Today we announce Lent with the words of the
prophet Joel, and we begin it with the whole Church. We announce Lent of the
Year of the Lord 1979 with the rite that is even more eloquent than the
words of the prophet. Today the Church blesses the ashes, obtained from the
branches blessed on Palm Sunday last year, to sprinkle them on each of us.
So let us bow our heads and in the sign of the ashes recognize the whole
truth of the words addressed by God to the first man: “You are dust, and to
dust you shall return” (Gen 3:19).
Yes! We can remember this reality
particularly during the time of Lent, to which the liturgy of the Church
brings us today. It is a stern time. In this period, divine truths must
speak to our hearts with particular forcefulness. We must meet our human
experience, our conscience. The first truth, proclaimed today, reminds man
of his transience, recalls death, which is for each of us the end of earthly
life. Today the Church lays great stress on this truth, confirmed by the
history of every man. Remember that “to dust you shall return”. Remember
that your life on earth has a limit!
2. But the message of Ash Wednesday does not end here. The whole of
today’s liturgy warns: Remember that limit; and at the same time: do not
stop at that limit! Death is not only a “natural” necessity. Death is a
mystery. Here we enter the particular time in which the whole Church, more
than ever, wishes to meditate on death as the mystery of man in Christ.

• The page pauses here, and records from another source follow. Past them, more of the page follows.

Predictions of a model fitted to DFT for known or invented materials (not first-principles results).

La2CuB4O10 (space group Pmm2) / ML-r²SCAN / formation energy: -2.84 eV per atom
CoSi2 (110)/single-layer WSe2 / ML-r2SCAN+rVV10 with HSE06 band edges (remark: this method failed a lab check) / electron barrier: 0.86 eV
Ti2SnCO5 (space group Pm) / ML-r2SCAN+rVV10 / bulk modulus: 61 GPa
Sc4Pd2Ga5 (space group P2/m) / ML-r²SCAN / shear modulus: 42.4 GPa
P63/mmc Ti(10-11) on Fm-3m Pd(111) / ML-r2SCAN+rVV10 (remark: this method failed a lab check) / work of separation: 5.77 J/m²
hexagonal YCu5 (10-10) deposited on fcc Au (100), coincidence cell 2 / ML-r2SCAN+rVV10 (remark: this method failed a lab check) / work of separation: 3.23 J/m²
SrCaTl3BiO8 (space group R-3m) / ML-HSE06 / electronic permittivity: 5.19
Rb3InBi2 (space group Ibam), (101) surface, from the bulk band edges / ML-HSE06 / ionization energy: 2.96 eV
ThGaSi (space group Imma) / ML-r²SCAN / formation energy: -0.65 eV per atom
LaY2Be2ZnRe3B9 (space group Amm2) / ML-r²SCAN / estimated band gap: 0.00 eV
LuTi on amorphous Al2O3 with 4.5 O/nm² between them / ML-r²SCAN (remark: a learned potential made the glass) / unrelaxed work of separation: 3.45 J/m²
Te in Cu at 800 K / ML-r²SCAN / free energy of segregation to grain boundaries: -0.92 eV
Ca3Bi3Pd3Rh4 (space group P-42m), (100) surface / ML-RPBE / adsorption energy of CO by RPBE: -1.87 eV
amorphous titanium hafnium aluminum oxynitride (Hf/(Ti+Hf+Al) = 0.32, Al/(Ti+Hf+Al) = 0.12, N/(N+O) = 0.4) / ML-r²SCAN (remark: a learned potential made the glass) / static dielectric constant: 27.4
Ta2Se/single-layer ZrS2 / ML-r2SCAN+rVV10 / unrelaxed work of separation: 0.43 J/m²
Li3Sr2TaN4 (space group Pnnm) / ML-r²SCAN / estimated band gap: 2.89 eV
Ba2Ta5Mn3O15 (space group Im-3m) / ML-r²SCAN / shear modulus: 100 GPa
a-Se0.61Ge0.23Te0.16 / ML-r2SCAN+D3 (remark: a learned potential made the glass) / estimated gap without tail states: 1.53 eV
La3TaPt12 (space group P4/mmm) / ML-r²SCAN / plasma frequency: 3.24 eV
amorphous As47La45Ti8 oxynitride with 12% N / an ML model of a learned potential / density: 5.15 g/cm³
CoAl/AlN (0001) Schottky junction / ML-r2SCAN with HSE06 band edges (remark: this method failed a lab check) / electron barrier: 2.61 eV
YIr/GaN (000-1) Schottky junction / ML-r2SCAN with HSE06 band edges (remark: this method failed a lab check) / electron barrier: 1.01 eV
NaCl-type praseodymium phosphide / ML-r2SCAN+rVV10 / bulk modulus: 83 GPa
AcHfGe (space group Cmcm), (131) surface / ML-r²SCAN / work function: 3.07 eV
a-Al0.36Si0.33La0.17Mg0.14O1.6 / ML-r²SCAN (remark: a learned potential made the glass) / formation energy: -3.15 eV/atom
a-SiO2/a-HfO2 (oxide layer: 50% Eu + 50% Na) / ML-r²SCAN (remark: a learned potential made the glass; this method failed a lab check; the HfO2 is largely crystalline) / threshold shift: -1.084 V
ZrNH (space group F-43m), H self-interstitial / ML-r2SCAN with HSE06 band edges (remark: further charges may be stable) / transition level above valence band (0/-1): 2.38 eV
Co3TaSe4 (space group P-43m) / ML-r²SCAN (remark: without LO-TO splitting) / highest zone-center phonon: 294 cm⁻¹
BaCd(CO3)2 (space group R-3) / ML-r²SCAN / static dielectric constant: 10.2
Ca4As2Te (space group Fd-3m) / ML-HSE06 / estimated band gap: 2.26 eV
ordered KTbZn0.5Cd0.5Te3 (space group I-42d) / ML-r2SCAN+rVV10 / shear modulus: 16.2 GPa
SiTi4TaN8 (space group Amm2) / ML-r²SCAN / shear modulus: 151 GPa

Christ the Son of God accepted death as a natural necessity, as an
inevitable part of man’s fate on earth. Jesus Christ accepted death as the
consequence of sin. Right from the beginning death was united with sin: the
death of the body (“to dust you shall return”) and the death of the human
spirit owing to disobedience to God, to the Holy Spirit. Jesus Christ
accepted death as a sign of obedience to God, in order to restore to the
human spirit the full gift of the Holy Spirit. Jesus Christ accepted death
to overcome sin. Jesus Christ accepted death to overcome death in the very
essence of its perennial mystery.
3. Therefore the message of Ash Wednesday is expressed with the words of
St. Paul: “We are ambassadors for Christ, God making his appeal through us.
We beseech you on behalf of Christ, be reconciled to God. For our sake, he
made him to be sin who knew no sin, so that in him we might become the
righteousness of God” (2 Cor 5:20-21). Collaborate with him!

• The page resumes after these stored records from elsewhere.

A fitted model's guesses for materials that may not exist (not first-principles results):

We ran ML-r2SCAN meta-GGA on Sc4CoNi2 [P42/nnm] and found that its intrinsic resistivity at 300 K is 20 uOhm cm.
When CdZr₃O [#63] is calculated with ML-r2SCAN meta-GGA, the intrinsic resistivity at 300 K is 49 uOhm cm.
When U₂ZrGe₉N₁₂ [#38] is calculated with ML-r2SCAN meta-GGA, the intrinsic resistivity at 300 K is 67 uOhm cm.
When Cu₂BaGe₂ [#139] is calculated with ML-r2SCAN meta-GGA, the intrinsic resistivity at 300 K is 21 uOhm cm.
We ran ML-r2SCAN meta-GGA on BaHo5Sn2 [Immm] and found that its intrinsic resistivity at 300 K is 118 uOhm cm.
We ran ML-r2SCAN meta-GGA on GaAu₃ [#221] and found that its intrinsic resistivity at 300 K is 15 uOhm cm.
When In35Re2W8 [Cmmm] is calculated with ML-r2SCAN meta-GGA, the intrinsic resistivity at 300 K is 101 uOhm cm.
When La3Rh [P321] is calculated with ML-r2SCAN meta-GGA, the intrinsic resistivity at 300 K is 265 uOhm cm.
We ran ML-r2SCAN meta-GGA on Ga₃Y₄Ge [#25] and found that its intrinsic resistivity at 300 K is 54 uOhm cm.
We ran ML-DFT (PBEsol) on CrV₃Ge₁₆ [#5] and found that its intrinsic resistivity at 300 K is 124 uOhm cm.
When La₂Al₂Ba₃ [#71] is calculated with ML-r2SCAN meta-GGA, the intrinsic resistivity at 300 K is 170 uOhm cm.
When PtSrB₃ [#107] is calculated with ML-r2SCAN meta-GGA, the intrinsic resistivity at 300 K is 31 uOhm cm.
When CuLa₂ [#62] is calculated with ML-r2SCAN meta-GGA, the intrinsic resistivity at 300 K is 156 uOhm cm.
When Pr10Ni3Te3 [P-62m] is calculated with ML-r2SCAN meta-GGA, the intrinsic resistivity at 300 K is 195 uOhm cm.
When Zr₂B₂N [#166] is calculated with ML-DFT (PBEsol), the intrinsic resistivity at 300 K is 10 uOhm cm.
We ran ML-DFT (PBEsol) on ScZr [#225] and found that its intrinsic resistivity at 300 K is 52 uOhm cm.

The significance of Ash Wednesday is not limited to remind us of death and sin;
it is also a loud call to overcome sin, to be converted. Both of these
express collaboration with Christ. During Lent we have before our eyes the
whole divine “economy” of grace and salvation”. In this time of Lent let us
remember “not to accept the grace of God in vain” (2 Cor 6:1).
Jesus Christ
himself is the most sublime grace of Lent. It is he himself who appears
before us in the admirable simplicity of the Gospel, of its words and its
works. He speaks to us with the might of his Gethsemane, of the judgment
before Pilate, of the scourging , of the crowning with thorns, of the via
crucis, of his crucifixion: with everything that can shake man’s heart.

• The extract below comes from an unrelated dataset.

amorphous Se71Sn18Ge11 by ML-r2SCAN+rVV10 (remark: a learned potential made the glass) -> Young's modulus of elasticity 17.7 GPa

Sc(SH)₂Cl [P2₁/m] by ML-r²SCAN+rVV10 → hole density-of-states effective mass 1.60 m_0
Rb4CaMo3O12 [Im-3m] by ML-r2SCAN → largest ωLO among the polar modes 929 1/cm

In this period of Lent the whole Church wishes to be specially united with
Christ, in order that his preaching and his service may be even more
fruitful. “Behold, now is the acceptable time; behold, now is the day of
salvation” (2 Cor 6:2).
4. Filled with the depth of today’s liturgy, I, John Paul II, Bishop of
Rome, with all my Brothers and Sisters in the one faith of your Church, with
all my Brothers and Sisters of the immense human family, say to you, Christ:
“Have mercy on me, O God, according to thy abundant mercy blot out my
transgressions. Cast me not away from thy presence, and take not thy holy
Spirit from me. Create in me a clean heart, O God, and put a new and right
spirit within me. Restore to me the joy of thy salvation, and uphold me with
a willing spirit” (Ps 51).
“Then the Lord became jealous for his land, and
had pity on his people” (Joel 2:18). Amen.